● Requirement:
The output should be every line below that includes the word "PBEsol".

● Data for processing:
Relaxed structures: LiZrRhSn

In LiZrRhSn, every Zr atom was replaced by Ti or Hf. Each began in the structure of LiZrRhSn, and the atoms and the lattice relaxed within its symmetry.

LiZrRhSn (F-43m), relaxed in PBEsol (ABINIT):
{"group": "F-43m", "cell": {"a": 6.399}, "sites": [["Li", "4a", 0, 0, 0], ["Rh", "4b", 0, 0, 0.5], ["Sn", "4d", 0.25, 0.25, 0.75], ["Zr", "4c", 0.25, 0.25, 0.25]]}

LiZrRhSn (F-43m), relaxed in LDA (GPAW):
{"group": "F-43m", "cell": {"a": 6.344}, "sites": [["Li", "4a", 0, 0, 0], ["Rh", "4b", 0, 0, 0.5], ["Sn", "4d", 0.25, 0.25, 0.75], ["Zr", "4c", 0.25, 0.25, 0.25]]}

LiZrRhSn (F-43m), relaxed in M06-SX (VASP):
{"group": "F-43m", "cell": {"a": 6.428}, "sites": [["Li", "4a", 0, 0, 0], ["Rh", "4b", 0, 0, 0.5], ["Sn", "4d", 0.25, 0.25, 0.75], ["Zr", "4c", 0.25, 0.25, 0.25]]}

LiTiRhSn (F-43m), relaxed in PBEsol (ABINIT):
{"group": "F-43m", "cell": {"a": 6.224}, "sites": [["Li", "4a", 0, 0, 0], ["Rh", "4b", 0, 0, 0.5], ["Sn", "4d", 0.25, 0.25, 0.75], ["Ti", "4c", 0.25, 0.25, 0.25]]}

LiTiRhSn (F-43m), relaxed in LDA (GPAW):
{"group": "F-43m", "cell": {"a": 6.169}, "sites": [["Li", "4a", 0, 0, 0], ["Rh", "4b", 0, 0, 0.5], ["Sn", "4d", 0.25, 0.25, 0.75], ["Ti", "4c", 0.25, 0.25, 0.25]]}

LiTiRhSn (F-43m), relaxed in HSE06 (VASP):
{"group": "F-43m", "cell": {"a": 6.226}, "sites": [["Li", "4a", 0, 0, 0], ["Rh", "4b", 0, 0, 0.5], ["Sn", "4d", 0.25, 0.25, 0.75], ["Ti", "4c", 0.25, 0.25, 0.25]]}

LiTiRhSn (F-43m), relaxed in M06-SX (VASP):
{"group": "F-43m", "cell": {"a": 6.225}, "sites": [["Li", "4a", 0, 0, 0], ["Rh", "4b", 0, 0, 0.5], ["Sn", "4d", 0.25, 0.25, 0.75], ["Ti", "4c", 0.25, 0.25, 0.25]]}

LiHfRhSn (F-43m), relaxed in PBEsol (ABINIT):
{"group": "F-43m", "cell": {"a": 6.368}, "sites": [["Hf", "4c", 0.25, 0.25, 0.25], ["Li", "4a", 0, 0, 0], ["Rh", "4b", 0, 0, 0.5], ["Sn", "4d", 0.25, 0.25, 0.75]]}

LiHfRhSn (F-43m), relaxed in LDA (GPAW):
{"group": "F-43m", "cell": {"a": 6.317}, "sites": [["Hf", "4c", 0.25, 0.25, 0.25], ["Li", "4a", 0, 0, 0], ["Rh", "4b", 0, 0, 0.5], ["Sn", "4d", 0.25, 0.25, 0.75]]}

LiHfRhSn (F-43m), relaxed in r2SCAN (GPAW):
{"group": "F-43m", "cell": {"a": 6.419}, "sites": [["Hf", "4c", 0.25, 0.25, 0.25], ["Li", "4a", 0, 0, 0], ["Rh", "4b", 0, 0, 0.5], ["Sn", "4d", 0.25, 0.25, 0.75]]}

LiHfRhSn (F-43m), relaxed in HSE06 (VASP):
{"group": "F-43m", "cell": {"a": 6.379}, "sites": [["Hf", "4c", 0.25, 0.25, 0.25], ["Li", "4a", 0, 0, 0], ["Rh", "4b", 0, 0, 0.5], ["Sn", "4d", 0.25, 0.25, 0.75]]}

LiHfRhSn (F-43m), relaxed in M06-SX (VASP):
{"group": "F-43m", "cell": {"a": 6.384}, "sites": [["Hf", "4c", 0.25, 0.25, 0.25], ["Li", "4a", 0, 0, 0], ["Rh", "4b", 0, 0, 0.5], ["Sn", "4d", 0.25, 0.25, 0.75]]}

LiTiRhSn (F-43m), held on the lattice of LiZrRhSn, relaxed in PBEsol (ABINIT):
{"group": "F-43m", "cell": {"a": 6.399}, "sites": [["Li", "4a", 0, 0, 0], ["Rh", "4b", 0, 0, 0.5], ["Sn", "4d", 0.25, 0.25, 0.75], ["Ti", "4c", 0.25, 0.25, 0.25]]}

LiTiRhSn (F-43m), held on the lattice of LiZrRhSn, relaxed in LDA (GPAW):
{"group": "F-43m", "cell": {"a": 6.344}, "sites": [["Li", "4a", 0, 0, 0], ["Rh", "4b", 0, 0, 0.5], ["Sn", "4d", 0.25, 0.25, 0.75], ["Ti", "4c", 0.25, 0.25, 0.25]]}

LiTiRhSn (F-43m), held on the lattice of LiZrRhSn, relaxed in r2SCAN (GPAW):
{"group": "F-43m", "cell": {"a": 6.451}, "sites": [["Li", "4a", 0, 0, 0], ["Rh", "4b", 0, 0, 0.5], ["Sn", "4d", 0.25, 0.25, 0.75], ["Ti", "4c", 0.25, 0.25, 0.25]]}

LiTiRhSn (F-43m), held on the lattice of LiZrRhSn, relaxed in HSE06 (VASP):
{"group": "F-43m", "cell": {"a": 6.414}, "sites": [["Li", "4a", 0, 0, 0], ["Rh", "4b", 0, 0, 0.5], ["Sn", "4d", 0.25, 0.25, 0.75], ["Ti", "4c", 0.25, 0.25, 0.25]]}

LiTiRhSn (F-43m), held on the lattice of LiZrRhSn, relaxed in M06-SX (VASP):
{"group": "F-43m", "cell": {"a": 6.428}, "sites": [["Li", "4a", 0, 0, 0], ["Rh", "4b", 0, 0, 0.5], ["Sn", "4d", 0.25, 0.25, 0.75], ["Ti", "4c", 0.25, 0.25, 0.25]]}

● Result below:
LiZrRhSn (F-43m), relaxed in PBEsol (ABINIT):
LiTiRhSn (F-43m), relaxed in PBEsol (ABINIT):
LiHfRhSn (F-43m), relaxed in PBEsol (ABINIT):
LiTiRhSn (F-43m), held on the lattice of LiZrRhSn, relaxed in PBEsol (ABINIT):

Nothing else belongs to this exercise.